According to the page about Archeologia Eros, which artist's illustrations appear in the collection?

::: DOCUMENT SEGMENT

Archeologia Eros (2021)

Carmelo Militano’s Archeologia Eros is both a reworking and a fresh evocative meditation on desire. The collection “mixes memory with desire”- and offers a wise, sometimes melancholy, but always passionate sensual exploration of erotic love and desire. The poems roam across the centuries and draw on a wide range of sources: the poetry of Sappho, Shunga Art, Cleland’s Fanny Hill, Ben Johnson’s 17th century poetry are but a few examples.

The poems and prose poems are rich in passionate quiet detail and image, and seek to show, document, and mirror the slippery and ever elusive mystery and beauty of erotic desire, love and memory.

The hills are alive with the sound of the Dionysiac in this collection. Famous Quebec artist François Dubeau’s sultry elegant illustrations extend and add to Militano’s subtle celebration of language and magical erotic connections.

Order here: McNally Robinson

If you’d like to buy the book directly from the author for $20.00 CAD, please send an email to adpoe@mymts.net.

An Excerpt:

© 2020 François Dubeau

 

You are the past and future…

I cannot cut…

…oranges sit self-contained

The room filled with the aroma of blossoms.

::::::
::: DATA SUPPLIED

crystal & space group & system & method & remark & energy of substitution [eV] \\
\hline
ordered W$_{0.5}$Mo$_{0.5}$S$_{0.5}$Te$_{1.5}$ & P3m1 & Se incorporated on the Te sublattice (SeTe) (site 1 of 3), substituted fraction x = 1/12 & rev-vdW-DF2 & - & -0.67 \\
MgAg & P4/mmm & Cd incorporated on the Ag sublattice (CdAg), biaxial ε$_{∥}$ = +1.5% on (001), doping level 1/16 & DFT (PBE) & - & 0.30 \\
CsCl-type FeRh & - & Ir incorporated on the Rh sublattice (IrRh), substituted fraction x = 1/16 & DFT (PBEsol) & - & 0.16 \\
Sc$_{2}$InN$_{3}$ & P$\bar{3}$m1 & Si incorporated on the In sublattice (SiIn), +3% biaxial strain in the (0001) plane (cubic {111}), 1 in 4 substituted & revPBE & doubtful: it includes the strain energy of another functional's geometry & 0.05 \\
Sn$_{5}$Ge$_{2}$Si$_{5}$ & Pmm2 & Ga incorporated on the Si sublattice (GaSi) (site 4 of 5), substituted fraction x = 1/10 & vdW-DF-cx & doubtful: it includes the strain energy of another functional's geometry & -0.14 \\
FeTe & Cmme & In incorporated on the Fe sublattice (InFe), biaxial ε$_{∥}$ = -2.4% on (001), doping level 1/16 & MACE-MPA-0 (machine-learned potential) & doubtful: it includes the strain energy of another functional's geometry & 1.11 \\
GaB$_{5}$P$_{3}$As$_{3}$ & P3m1 & Ge incorporated on the B sublattice (GeB) (site 3 of 5), substituted fraction x = 1/15 & MACE-MPA-0 (machine-learned potential) & - & 1.58 \\
Ge$_{4}$Si$_{3}$ & Cm & Ga incorporated on the Ge sublattice (GaGe) (site 4 of 8), substituted fraction x = 1/24 & PET-MAD-S 1.6 (machine-learned potential) & - & 0.08 \\
C15 ZrMo$_{2}$ & - & Ti incorporated on the Zr sublattice (TiZr), substituted fraction x = 1/8 & DFT (r2SCAN) & doubtful: it includes the strain energy of another functional's geometry & 0.51 \\
SrAl$_{2}$Si$_{2}$ & P$\bar{3}$m1 & Pb incorporated on the Al sublattice (PbAl), substituted fraction x = 1/12 & DFT (PBE) & doubtful: it includes the strain energy of another functional's geometry & 1.37 \\
ordered In$_{0.5}$Ga$_{0.25}$Al$_{0.25}$N & I$\bar{4}$ & Cd incorporated on the Ga sublattice (CdGa), substituted fraction x = 1/4 & PBE+D3(BJ) & doubtful: it includes the strain energy of another functional's geometry & 3.54 \\
PtHg4 & Im-3m & Ni substituting for Pt, 1 in 5 & DFT (r2SCAN) & doubtful: it includes the strain energy of another functional's geometry & 0.72 \\
TaSe2 & P63/mmc & As substituting for Se, 1 in 16 & PET-MAD-S 1.6 (machine-learned potential) & doubtful: it includes the strain energy of another functional's geometry & 1.49 \\
ordered MoSSe$_{0.5}$Te$_{0.5}$ & P3m1 & As incorporated on the Se sublattice (AsSe) (site 1 of 2), substituted fraction x = 1/6 & DFT (LDA) & doubtful: it includes the strain energy of another functional's geometry & 1.21 \\
ordered InTe$_{0.5}$Se$_{0.5}$ & P1 & S incorporated on the Se sublattice (SSe) (site 3 of 4), substituted fraction x = 1/8 & PBE+D3(BJ) & - & -0.17 \\
Ge$_{7}$Si$_{5}$ & P1 & As incorporated on the Ge sublattice (AsGe) (next to 3 Ge and 1 Si), substituted fraction x = 1/21 & DFT (LDA) & doubtful: it includes the strain energy of another functional's geometry & 0.61 \\
Nb & Im$\bar{3}$m & substitutional Li (LiNb), substituted fraction x = 1/32 & DFT (LDA) & - & 1.33 \\
ordered Hg$_{0.25}$Zn$_{0.75}$S$_{0.5}$Te$_{0.5}$ & P3m1 & I incorporated on the Te sublattice (ITe) (site 1 of 4), substituted fraction x = 1/12 & DFT (LDA) & doubtful: it includes the strain energy of another functional's geometry & 0.24 \\
Ag$_{3}$AsS$_{4}$ & P$\bar{4}$3m & Ge incorporated on the As sublattice (GeAs), substituted fraction x = 1/4 & DFT (LDA) & doubtful: it includes the strain energy of another functional's geometry & -1.19 \\
willemite-II Si3N4 & I-43d & Bi substituting for Si, 1 in 12 & LAK & - & 7.49 \\
ordered W$_{0.5}$Mo$_{0.5}$STe & P$\bar{6}$m2 & Bi incorporated on the Te sublattice (BiTe), substituted fraction x = 1/8 & DFT (LDA) & doubtful: it includes the strain energy of another functional's geometry & 1.06 \\
ordered PbS$_{0.75}$Se$_{0.25}$ & P4/mmm & P incorporated on the S sublattice (PS) (site 1 of 2), substituted fraction x = 1/12 & MACE-MPA-0 (machine-learned potential) & - & 1.69 \\
calcite-type MgCO$_{3}$ & - & N incorporated on the O sublattice (NO), substituted fraction x = 1/18 & vdW-DF-cx & doubtful: it includes the strain energy of another functional's geometry & 4.32 \\
ZrOsP & P31m & S incorporated on the P sublattice (SP) (next to 6 Os and 3 Zr), substituted fraction x = 1/9 & MACE-MPA-0 (machine-learned potential) & - & 0.74 \\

::::::

**EXPECTED OUTPUT**. François Dubeau's illustrations appear in the collection.